→ **TASK INSTRUCTIONS**: Report each line of the records below that uses the word "PBEsol".

→ **SUPPLIED RECORDS**:
Relaxed structures: GaAs/Al0.9375Ga0.0625As0.875Sb0.125 on GaAs(001)

Each layer is strained to the substrate's lattice, and an alloy is one quasirandom cell.

A superlattice of the two layers (Al23As46Ga25Sb2), relaxed in r2SCAN:
96
Lattice="7.9917 0 0 0 7.9917 0 0 0 34.3496" pbc="T T T"
Ga 0.005 3.996 0.668
Ga 3.992 4.006 0.686
Ga 0.002 7.99 0.658
Ga 3.995 7.981 0.678
As 1.994 4 2.098
As 5.999 4 2.091
As 1.994 7.987 2.09
As 5.999 7.987 2.087
Ga 1.997 1.996 3.507
Ga 5.996 1.997 3.504
Ga 1.994 5.995 3.516
Ga 5.998 5.994 3.512
As 0 1.997 4.928
As 3.997 1.997 4.925
As 0 5.994 4.936
As 3.997 5.994 4.928
Ga 3.997 0.001 6.348
Ga 3.996 3.995 6.347
Ga 0 0.002 6.351
Ga 0 3.994 6.35
As 1.999 0.001 7.768
As 5.993 0.001 7.768
As 1.999 3.995 7.768
As 5.993 3.995 7.768
Ga 1.999 1.998 9.188
Ga 5.993 1.997 9.187
Ga 1.998 5.994 9.187
Ga 5.994 5.994 9.186
As -0.001 1.997 10.606
As 3.997 1.997 10.607
As -0.001 5.995 10.606
As 3.997 5.995 10.605
Ga -0.001 0 12.027
Ga 3.997 0 12.027
Ga 3.998 3.996 12.024
Ga 7.99 3.996 12.024
As 1.998 0 13.445
As 5.993 0.001 13.449
As 1.998 3.996 13.438
As 5.993 3.996 13.446
Ga 1.998 2.002 14.86
Ga 5.993 1.999 14.869
Ga 1.998 5.99 14.859
Ga 5.993 5.993 14.868
As 0.004 2.004 16.29
As 3.99 2.003 16.293
As 0.004 5.989 16.285
As 3.991 5.99 16.291
Al 3.983 0 17.701
Al 0 4 17.714
Al 3.993 3.998 17.72
Al 0.011 7.989 17.693
As 1.994 4.002 19.149
As 5.996 4.002 19.142
As 1.992 7.988 19.14
As 5.997 7.988 19.09
Al 6.006 1.971 20.525
Al 5.994 6.023 20.545
Al 1.984 1.996 20.564
Al 1.994 5.998 20.583
As 4.014 1.981 21.936
As 7.971 1.975 21.989
As 4.012 6.018 21.987
As 7.97 6.018 21.995
Al 4.088 3.973 23.341
Ga 4 0.033 23.428
Al 7.89 3.996 23.377
Al 7.984 0.002 23.464
As 2.013 0.031 24.882
As 5.976 0.02 24.885
Sb 2.012 3.975 24.89
As 5.97 3.968 24.885
Al 5.897 5.993 26.27
Al 5.985 1.99 26.365
Al 2.111 6.102 26.366
Al 2.001 1.902 26.461
As 4.019 1.977 27.849
As 7.965 1.972 27.846
Sb 7.973 6.009 27.84
As 4.031 6.012 27.854
Al 4.025 0.005 29.304
Al 3.999 3.988 29.267
Al 7.966 0.092 29.396
Al 0.001 3.895 29.353
As 2.023 0.017 30.744
As 2.023 3.975 30.737
As 5.972 3.976 30.743
As 5.97 0.018 30.795
Al 2.025 1.998 32.187
Al 5.969 2.01 32.207
Al 2.001 5.991 32.151
Al 5.993 5.98 32.17
As 0.006 2.002 33.586
As 3.992 2.002 33.634
As 0.006 5.988 33.58
As 3.992 5.988 33.588

Relaxed structures: TiCoSi

Films of TiCoSi were cut with (001) or (100) faces. Each has the bulk's composition, and bare surfaces. Indices refer to the conventional cell of the ordered crystal (Pnma). The in-plane lattice was held at the bulk's, and all atoms relaxed.

The (001) surface of TiCoSi (Pnma), 10.2 Å film, relaxed in PBEsol (VASP):
18
Lattice="6.0561 0 0 0 3.6749 0 0 0 22.4285" pbc="T T F"
Ti 0.11 0.919 6.764
Si 4.302 2.756 7
Co 2.043 2.756 7.485
Co 3.951 0.919 8.192
Si 1.719 0.919 8.694
Ti 5.992 2.756 9.027
Ti 2.952 2.756 10.004
Si 4.715 0.919 10.383
Co 0.897 0.919 10.819
Co 5.159 2.756 11.61
Si 1.341 2.756 12.046
Ti 3.104 0.919 12.424
Ti 0.064 0.919 13.401
Si 4.337 2.756 13.735
Co 2.105 2.756 14.237
Co 4.013 0.919 14.944
Si 1.754 0.919 15.428
Ti 5.946 2.756 15.664

The (001) surface of TiCoSi (Pnma), 10.2 Å film, relaxed in LDA (CP2K):
18
Lattice="6.0159 0 0 0 3.6375 0 0 0 22.4285" pbc="T T F"
Ti 0.118 0.909 6.803
Si 4.279 2.728 7.037
Co 2.036 2.728 7.517
Co 3.921 0.909 8.216
Si 1.711 0.909 8.715
Ti 5.953 2.728 9.049
Ti 2.932 2.728 10.021
Si 4.682 0.909 10.392
Co 0.886 0.909 10.819
Co 5.13 2.728 11.609
Si 1.334 2.728 12.036
Ti 3.084 0.909 12.408
Ti 0.063 0.909 13.379
Si 4.305 2.728 13.713
Co 2.095 2.728 14.213
Co 3.979 0.909 14.911
Si 1.737 0.909 15.391
Ti 5.898 2.728 15.625

The (100) surface of TiCoSi (Pnma), 12.1 Å film, relaxed in LDA (CP2K):
24
Lattice="3.6375 0 0 0 6.7514 0 0 0 24.8337" pbc="T T F"
Si 0.909 2.901 6.486
Co 2.728 3.78 7.239
Ti 2.728 1.42 7.826
Ti 0.909 5.307 7.968
Co 0.909 2.917 8.84
Si 2.728 4.122 9.382
Si 0.909 0.704 9.464
Co 2.728 6.29 10.027
Ti 2.728 2.007 10.834
Ti 0.909 4.659 11.034
Co 0.909 0.425 11.752
Si 2.728 5.976 12.277
Si 0.909 2.6 12.556
Co 2.728 3.8 13.082
Ti 2.728 1.283 13.8
Ti 0.909 5.383 14
Co 0.909 2.914 14.806
Si 2.728 4.08 15.37
Si 0.909 0.747 15.452
Co 2.728 6.293 15.994
Ti 2.728 1.932 16.866
Ti 0.909 4.796 17.007
Co 0.909 0.404 17.594
Si 2.728 6.277 18.347

Relaxed structures: V5Mo3

In V5Mo3, every Mo atom was replaced by Nb, Ta or W. Each began in the structure of V5Mo3, and the atoms and the lattice relaxed within its symmetry.

V5Mo3 (P4/mmm), relaxed in OFR2 (VASP):
{"group": "P4/mmm", "cell": {"a": 3.033, "c": 12.066}, "sites": [["Mo", "1b", 0, 0, 0.5], ["Mo", "2h", 0.5, 0.5, 0.1271], ["V", "1a", 0, 0, 0], ["V", "2g", 0, 0, 0.2505], ["V", "2h", 0.5, 0.5, 0.3756]]}

V5Nb3 (P4/mmm), relaxed in PBEsol (VASP):
{"group": "P4/mmm", "cell": {"a": 3.073, "c": 12.449}, "sites": [["Nb", "1b", 0, 0, 0.5], ["Nb", "2h", 0.5, 0.5, 0.1271], ["V", "1a", 0, 0, 0], ["V", "2g", 0, 0, 0.2594], ["V", "2h", 0.5, 0.5, 0.3692]]}

V5Nb3 (P4/mmm), relaxed in OFR2 (VASP):
{"group": "P4/mmm", "cell": {"a": 3.084, "c": 12.499}, "sites": [["Nb", "1b", 0, 0, 0.5], ["Nb", "2h", 0.5, 0.5, 0.1272], ["V", "1a", 0, 0, 0], ["V", "2g", 0, 0, 0.2598], ["V", "2h", 0.5, 0.5, 0.369]]}

V5Ta3 (P4/mmm), relaxed in PBEsol (VASP):
{"group": "P4/mmm", "cell": {"a": 3.083, "c": 12.428}, "sites": [["Ta", "1b", 0, 0, 0.5], ["Ta", "2h", 0.5, 0.5, 0.1274], ["V", "1a", 0, 0, 0], ["V", "2g", 0, 0, 0.26], ["V", "2h", 0.5, 0.5, 0.3689]]}

V5Ta3 (P4/mmm), relaxed in OFR2 (VASP):
{"group": "P4/mmm", "cell": {"a": 3.092, "c": 12.474}, "sites": [["Ta", "1b", 0, 0, 0.5], ["Ta", "2h", 0.5, 0.5, 0.1275], ["V", "1a", 0, 0, 0], ["V", "2g", 0, 0, 0.2603], ["V", "2h", 0.5, 0.5, 0.3687]]}

V5W3 (P4/mmm), relaxed in OFR2 (VASP):
{"group": "P4/mmm", "cell": {"a": 3.045, "c": 12.091}, "sites": [["V", "1a", 0, 0, 0], ["V", "2g", 0, 0, 0.2518], ["V", "2h", 0.5, 0.5, 0.3748], ["W", "1b", 0, 0, 0.5], ["W", "2h", 0.5, 0.5, 0.1272]]}

V5Nb3 (P4/mmm), held on the lattice of V5Mo3, relaxed in r2SCAN (VASP):
{"group": "P4/mmm", "cell": {"a": 3.049, "c": 12.117}, "sites": [["Nb", "1b", 0, 0, 0.5], ["Nb", "2h", 0.5, 0.5, 0.1272], ["V", "1a", 0, 0, 0], ["V", "2g", 0, 0, 0.2593], ["V", "2h", 0.5, 0.5, 0.3694]]}

V5Nb3 (P4/mmm), held on the lattice of V5Mo3, relaxed in PBEsol (VASP):
{"group": "P4/mmm", "cell": {"a": 3.024, "c": 12.032}, "sites": [["Nb", "1b", 0, 0, 0.5], ["Nb", "2h", 0.5, 0.5, 0.1272], ["V", "1a", 0, 0, 0], ["V", "2g", 0, 0, 0.2586], ["V", "2h", 0.5, 0.5, 0.3699]]}

V5Nb3 (P4/mmm), held on the lattice of V5Mo3, relaxed in OFR2 (VASP):
{"group": "P4/mmm", "cell": {"a": 3.033, "c": 12.066}, "sites": [["Nb", "1b", 0, 0, 0.5], ["Nb", "2h", 0.5, 0.5, 0.1272], ["V", "1a", 0, 0, 0], ["V", "2g", 0, 0, 0.259], ["V", "2h", 0.5, 0.5, 0.3696]]}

→ **WRITTEN RESPONSE**:
The (001) surface of TiCoSi (Pnma), 10.2 Å film, relaxed in PBEsol (VASP):
V5Nb3 (P4/mmm), relaxed in PBEsol (VASP):
V5Ta3 (P4/mmm), relaxed in PBEsol (VASP):
V5Nb3 (P4/mmm), held on the lattice of V5Mo3, relaxed in PBEsol (VASP):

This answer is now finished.